Bass instinct | Westminster Extra

Bass instinct

Mike Baess recalls his friend Edi Chin, bass player with The Tourists, who has died at 74

Thursday, 13th July 2023 — By Mike Baess

Eddie Chin_2__photo Mike Baess

Edi Chin [Mike Baess]

FORMER Camden Town pop star Edi (Eddie) Chin, who was bass player in The Tourists, has died.

Edi, who was 74, joined the band in 1977 and was a fixture on UK music shows such as Top Of The Pops, the Old Grey Whistle Test and the kids’ Saturday morning TV show Tiswas, playing on hits like So Good To Be Back Home Again, I Only Want To Be With You and Blind Among The Flowers.

We became friends after I volunteered to run the fan club for The Tourists in 1979.

I was writing the music column for the old Camden Journal in the late 70s but also had an interest in photography. One memorable Saturday morning I went with a journalist friend to interview the band’s singer and lead guitarist, Annie Lennox and Dave Stewart – who later found global success with Eurythmics – at their Crouch End flat.

We hit it off immediately and the pair asked me to run the band’s fan club as their momentum gained and they began to get chart success and started playing major theatre venues across the UK.

Luckily I had some spare time on my hands as my colleagues on the paper – all members of the NUJ – and I fought to keep it going after the owners, as part of a general monopolisation of press ownership and greater profits, decided to close the title.

Edi with The Tourists in 1980 [Mike Baess]

Edi and I became good mates as I joined The Tourists on the road, touring the UK twice where I took many photos of the band on and off the stage. We also lived near each other – he in Albert Street, Camden Town and me just up the road in Belsize Park.

One of the biggest thrills was when the band asked me to join them in Montserrat where they recorded their third and final album at Beatles’ legend, George Martin’s wonderful Air Studios 2 in 1980.

Edi, who was born in Singapore, Malaysia in 1948, was a gifted musician and learned to play the piano and French horn while at school before joining the Singapore Youth Orchestra.

He moved to the UK in 1965 to study at the London College Of Furniture, at the same time learning stand-up bass before switching to electric.

One of his first bands was the amusingly named skiffle group The Pigsty Light Orchestra.

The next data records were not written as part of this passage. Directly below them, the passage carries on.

{"formula": "Sr2AgSn5", "sg": "I4mm", "xc": "hybrid DFT (HSE06)", "density of states within about 0.4 eV of the Fermi energy [states/eV per atom]": 0.349}
{"formula": "CaPtAuAl2", "sg": "P4/nmm", "xc": "OFR2", "density of states within about 0.4 eV of the Fermi energy [states/eV per atom]": 0.497}
{"formula": "Ni5Cu3In4", "sg": "P2/m", "xc": "hybrid DFT (HSE06)", "remark": "doubtful: it relaxed to a cell whose proportions differ from the given one's by over 8%", "density of states within about 0.4 eV of the Fermi energy [states/eV per atom]": 0.361}
{"formula": "Sn2GeTe4", "sg": "P-1", "case": "Bi replacing Sn, 1 of 10 replaced", "xc": "hybrid DFT (HSE06)", "density of states within about 0.4 eV of the Fermi energy [states/eV per atom]": 0.306}
{"formula": "A15 W3Si", "sg": "Pm-3n", "case": "Ge substituting for Si, 25% Ge", "xc": "hybrid DFT (HSE06)", "density of states within about 0.4 eV of the Fermi energy [states/eV per atom]": 0.362}
{"formula": "BaCaGa2Si2", "sg": "P63/mmc", "xc": "r2SCAN-L", "density of states within about 0.4 eV of the Fermi energy [states/eV per atom]": 0.385}
{"formula": "PtTe", "sg": "R-3m", "case": "Ta substituting for Pt, 1 in 14", "xc": "r2SCAN+rVV10", "density of states within about 0.4 eV of the Fermi energy [states/eV per atom]": 0.436}
{"formula": "AuAgCu2", "sg": "P4/mmm", "xc": "TM", "density of states within about 0.4 eV of the Fermi energy [states/eV per atom]": 0.281}
{"formula": "AuAl", "sg": "Pnma", "case": "Tl replacing Al, doped with 6.25% thallium", "xc": "HSEsol", "density of states within about 0.4 eV of the Fermi energy [states/eV per atom]": 0.200}
{"formula": "TaSn2S4Se2", "sg": "P1", "xc": "DFT (r2SCAN)", "density of states within about 0.4 eV of the Fermi energy [states/eV per atom]": 0.217}
{"formula": "TaSi2", "sg": "P3112", "case": "Au replacing Ta, 1 of 9 replaced", "xc": "DFT (r2SCAN)", "density of states within about 0.4 eV of the Fermi energy [states/eV per atom]": 0.285}
{"formula": "Nb2CN", "sg": "Imm2", "xc": "hybrid DFT (HSE06)", "density of states within about 0.4 eV of the Fermi energy [states/eV per atom]": 0.398}
{"formula": "Ba2MgAl7", "sg": "P-4m2", "case": "neutral missing Al atom (site 3 of 5), 30 atoms per supercell", "xc": "DFT-PBEsol", "density of states within about 0.4 eV of the Fermi energy [states/eV per atom]": 0.337}
{"formula": "BaRh2Zn2", "sg": "I4/mmm", "case": "neutral Rh interstitial, 25 atoms per supercell", "xc": "DFT (r2SCAN)", "density of states within about 0.4 eV of the Fermi energy [states/eV per atom]": 0.470}
{"formula": "Ba2AuCu", "sg": "Pmc21", "case": "Zn substituting for Au, 1 in 8", "xc": "DFT-PBEsol", "density of states within about 0.4 eV of the Fermi energy [states/eV per atom]": 0.675}
{"formula": "CaRuO3", "sg": "Pnma", "xc": "DFT (r2SCAN)", "density of states within about 0.4 eV of the Fermi energy [states/eV per atom]": 0.787}
{"formula": "CaLa2Ru", "sg": "C2/m", "xc": "rev-vdW-DF2", "density of states within about 0.4 eV of the Fermi energy [states/eV per atom]": 0.835}
{"formula": "Hf3Zr2C2N3", "sg": "I4mm", "xc": "DFT (r2SCAN)", "density of states within about 0.4 eV of the Fermi energy [states/eV per atom]": 0.243}
{"formula": "Ta2AlC MAX phase", "sg": "P63/mmc", "case": "Sc substituting for Ta, 1 in 16", "xc": "rMS-RPBEl", "density of states within about 0.4 eV of the Fermi energy [states/eV per atom]": 0.294}
{"formula": "ZrV5Ir2", "sg": "P-4m2", "xc": "DFT (LDA)", "density of states within about 0.4 eV of the Fermi energy [states/eV per atom]": 0.875}
{"formula": "Ti2VCN2", "sg": "I4mm", "xc": "hybrid DFT (HSE06)", "density of states within about 0.4 eV of the Fermi energy [states/eV per atom]": 0.357}
{"formula": "beta-WP2", "case": "Al replacing W, doped with 8.33% aluminum", "xc": "DFT-PBEsol", "density of states within about 0.4 eV of the Fermi energy [states/eV per atom]": 0.220}
{"formula": "Mg2Rh2Zn", "sg": "P4/mbm", "xc": "DFT (r2SCAN)", "density of states within about 0.4 eV of the Fermi energy [states/eV per atom]": 0.514}
{"formula": "Ta5AlSi2", "sg": "Fmmm", "case": "In replacing Al, 1 of 4 replaced", "xc": "DFT-PBEsol", "density of states within about 0.4 eV of the Fermi energy [states/eV per atom]": 0.301}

As his reputation grew Camden-based Edi found work as a session bassist, most notably with the French-American disco group Santa Esmeralda who had a massive club hit with the old Nina Simone/Animals hit, Don’t Let Me Be Misunderstood.

Edi had a striking presence with his long, near waist-length black hair, Fu Manchu-like moustache and slim presence, which made him stand out.

Edi with Gervaise

At the time that I knew him he had a girlfriend called Sarah (not Brightman) who was a dancer with the Top Of The Pops dance troupe Hot Gossip and also worked with The Tourists on a dance routine during their final tour of the UK.

Ironically, as amazing as the trip to Montserrat was, it also revealed tension in the band with the main songwriter Peet Coombes growing tired of being asked to write what he considered to be lightweight pop songs.

Coming off the back of a US tour and flying straight into the tropical heat of Montserrat was not helpful in easing tension within the band – the first cracks of splitting up began to appear.

The band played another tour of the UK in autumn 1980 before setting off for some Australian dates where the band imploded. Annie Lennox and Dave Stewart began writing their own material and formed Eurythmics while Peet and Eddie formed a short-lived group called The Acid Drops.

They never played any gigs but I heard a four-track tape that they made and am pretty sure that had they kept at it they would have been successful. I’d describe the music as psychedelic pop and was absolutely in tune with bands like Echo & The Bunnymen and The Teardrop Explodes who were forging a new indie sound in Liverpool.

While Peet was a brilliant songwriter he wasn’t committed to playing endless tours and when the initial momentum ended in early summer 1981 Edi found more session work. The last I heard was that he was working with Mathew Cang, who replaced Zal Cleminson as lead guitarist in The Alex Harvey Band.

I last heard from Edi in February. He messaged to tell me that his wife, Gervaise had died. It was a shock from which Edi never really recovered. He died at his home in New Orleans on June 25.